## The task:
Every line below that carries the word "surface" needs to be copied.

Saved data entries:
------------------------------------

When Cs3Rb3Au2Ge8 [Pmm2] is calculated with DFT-r2SCAN (remark: doubtful: it includes the strain energy of another functional's geometry), the ΔHf is -0.32 eV atom⁻¹.

We ran DFT-PBEsol on a (100)-oriented surface of Mn₂AlB₂ MAB phase (8.6-Å-thick slab) and found that its mean nearest-neighbour distance is 1.996 Å, its height difference between the highest and lowest nuclei in the film is 7.295 Å and its minimum atomic pair distance r_min is 1.741 Å.

We ran Stillinger-Weber (force field) on Cd2Zn3S4Te [R3m] and found that its softest optical mode frequency at q = 0 (negative if unstable) is 41.63 1/cm.

When Au replacing Ga in trigonal Sr₂In₂GaPb [P3m1, #156] (on 1 of 4 sublattice sites) is calculated with PBE+D3 (remark: doubtful: it includes the strain energy of another functional's geometry), the substitution energy E_sub is -0.97 eV.

We ran DFT-PBEsol on a (010)-oriented surface of orthorhombic BaCl₂ [Pnma, #62] (7.0-Å-thick slab) and found that its CBM depth below vacuum is 1.90 eV.

When Ti2SiGe [C2/m] is calculated with DFT (LDA) (remark: without LO-TO splitting), the highest-frequency Γ mode without LO–TO splitting is 382 1/cm.

We ran DFT-PBE on Sb replacing Sn in hexagonal Mn₃Sn [P6₃/mmc, #194] (on 1 of 6 sublattice sites) (remark: doubtful: it includes the strain energy of another functional's geometry) and found that its substitution energy E_sub is -0.20 eV.

We ran DFT-PBE on In2GaP2As [Cm] and found that its average bond length from Ga to its 4 closest atoms is 2.465 Å.

We ran rev-vdW-DF2 on a sheet of MgPbO2 [P4mm] (1 layer) and found that its effective mass of electrons is 0.46 m_e.

We ran rev-vdW-DF2 on GeBiSbTe4 [R3m] and found that its effective mass of electrons is 0.10 m_e.

We ran PET-MAD-S 1.6 (machine-learned potential) on tetragonal Sr₂ZrTiO₆ [I4/m, #87] (remark: doubtful: the cell and its end members may not have kept one structure) and found that its E_mix (ref. SrTiO₃ and SrZrO₃, both I4/mcm) is 10.19 meV atom⁻¹.

When Ni replacing Cu in tetragonal CuAl₄ [I4/mmm, #139] (on 1 of 5 sublattice sites) is calculated with DFT (LDA), the electronic DOS in a window of about ±0.4 eV centered on the Fermi energy is 0.324 states/eV per atom.

When monoclinic ZrTi₃S₂O₆ [C2/m, #12] is calculated with DFT-PBEsol, the ΔHf is -2.56 eV atom⁻¹.

We ran DFT-PBEsol on orthorhombic CuPd₂PAs [Pmm2, #25] and found that its calculated energy gap is 0.00 eV.

When Zn replacing Co in rhombohedral CoAgAl₄ [R3̄m, #166] (on 1 of 4 sublattice sites) is calculated with DFT-r2SCAN, the electronic DOS in a window of about ±0.4 eV centered on the Fermi energy is 0.435 states/eV per atom.

When a nanosheet of monoclinic Ta₂PdSe₆ [C2/m, #12] (2 layers thick) is calculated with rev-vdW-DF2, the calculated energy gap is 0.00 eV. In experiments on bulk Ta2PdSe6 (C2/m), the band gap is 0 eV (a metal, no gap).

{"formula": "Hf2Co12P7", "sg": "P-6", "case": "(0001) surface, ending in HfCo6P3 over HfCo6P4", "xc": "DFT-r2SCAN", "work function [eV]": 4.5}
{"formula": "zircon-type ZrSiO4", "case": "complex of a La atom occupying a Zr lattice site and an Al atom occupying a Si lattice site", "xc": "DFT-r2SCAN", "lowest energy found relative to the nearest pair (charge -2, 4.68 Å apart) [eV]": -0.27}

------------------------------------

## Answer space:
We ran DFT-PBEsol on a (100)-oriented surface of Mn₂AlB₂ MAB phase (8.6-Å-thick slab) and found that its mean nearest-neighbour distance is 1.996 Å, its height difference between the highest and lowest nuclei in the film is 7.295 Å and its minimum atomic pair distance r_min is 1.741 Å.
We ran DFT-PBEsol on a (010)-oriented surface of orthorhombic BaCl₂ [Pnma, #62] (7.0-Å-thick slab) and found that its CBM depth below vacuum is 1.90 eV.
{"formula": "Hf2Co12P7", "sg": "P-6", "case": "(0001) surface, ending in HfCo6P3 over HfCo6P4", "xc": "DFT-r2SCAN", "work function [eV]": 4.5}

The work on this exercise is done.